HOW well do you know your neighbours? Gayle Wade looks at the shifting social structures that make up our British neighbourhoods.

HOW well do you know your neighbours? I was struck by a newspaper article last week, which claimed that only third of us know more than ten of our neighbours by name.

Personally, I don't even know that many. I could only name about five of the people living in my street, and they are people who were already here when I moved in over 20 years ago.

There is another handful of people who I have nodded to in the street hundreds of times over those twenty years but could not put a name to, and yet another group of more recent residents whose faces I wouldn't recognise if I passed them in town.

When I first came here, I was at home looking after small children and there was more of an opportunity to bump into neighbours and chat.

Now I am out at work all day. Some near neighbours have installed unwelcoming six foot fences which exclude the possibility of exchanging a few words while hanging out the washing.

Research for the Royal Society for Arts has apparently identified an attitude which they are calling "community detachment syndrome".

Most people said they would not strike up a conversation at the school gates or pass the time of day with a stranger in a local shop.

In these days of car transport, we are just as likely to find our social life revolving around friends who live several miles away but share our interests.

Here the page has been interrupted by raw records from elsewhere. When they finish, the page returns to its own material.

Computed values

When GdRhGa in C2/m is calculated with PET-OMat-S (machine-learned potential) (remark: without LO-TO splitting), the highest-frequency Γ mode without LO–TO splitting is 246 cm⁻¹.
We ran GGA-PBEsol on BaNiPdP4 in I-4m2 (-1.5% [100] uniaxial strain) and found that its volume per atom is 18 A^3/atom.
When Co3Cu3Al2 in Amm2 is calculated with WC, the DOS within ~0.2 eV of EF is 0.912 states/eV per atom, the spin polarisation in the vicinity of the Fermi level is -49.21 % and the largest atomic spin magnetic moment is 0.868 Bohr magnetons.
We ran r²SCAN on H4FeO2Br2 in C2/m (remark: doubtful) and found that its conduction-band effective mass is 2.47 m₀.
When Ni8AuCoSn2 in P3m1 is calculated with GGA-PBEsol, the density ρ is 10.75 g/cm³, the average nearest-neighbor distance is 2.506 Å, the lattice constant a is 4.117 Å, the c-axis lattice parameter is 10.13 Å and the average distance from the Co site to its 8 nearest neighbors is 2.517 Å.
When RbCaCl3 in P4/mbm is calculated with BEEF-vdW (remark: doubtful), the direction-averaged hole mass mh (harmonic mean) is 1.946 m₀.
When Ti2FeIr2CuGa2 in P-4m2 is calculated with PBEsol+SOC, the DOS within ~0.2 eV of EF is 0.499 states/eV per atom, the largest atomic spin magnetic moment is 1.196 Bohr magnetons and the maximum absolute local orbital moment is 0.015 Bohr magnetons.
When Ti3RuRh2 in P4/mmm is calculated with MS-B86bl, the formation energy from the elements is -0.8 eV atom⁻¹.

Families no longer live on the same street, or just around the corner.

They may be spread across the country - or across continents.

Perhaps the most important test of community involvement is the responsibility we feel for older neighbours.

My mother lives on a quiet street in a large town fifty miles away, but she is lucky enough to have neighbours nearby who keep an eye on her and help out with odd jobs.

Someone told me of a German friend who explained that, where she comes from, families tend to live in 3-storey houses.

The grandparents live on the ground floor, their children on the first floor and THEIR children on the top floor, presumably on the principle that younger legs can climb stairs better.

The unusual thing about this arrangement is that apparently, when the middle generation want to sell the house and move, the grandparents stay put and the new owners take on responsibility for them with the house.

The idea is that there will always be someone to look out for the older generation and they will not be left on their own.

So as well as getting a surveyor in to check out the house, buyers will presumably be wanting to check out the health and temperament of the resident geriatrics.

Although this sounds like science fiction to me, I am told that our system of leaving the grandparents to fend for themselves seems equally alien to the German woman.

Maybe we need to break through that typically British reserve and make more of an effort to reach out to the neighbours - who could be our friends.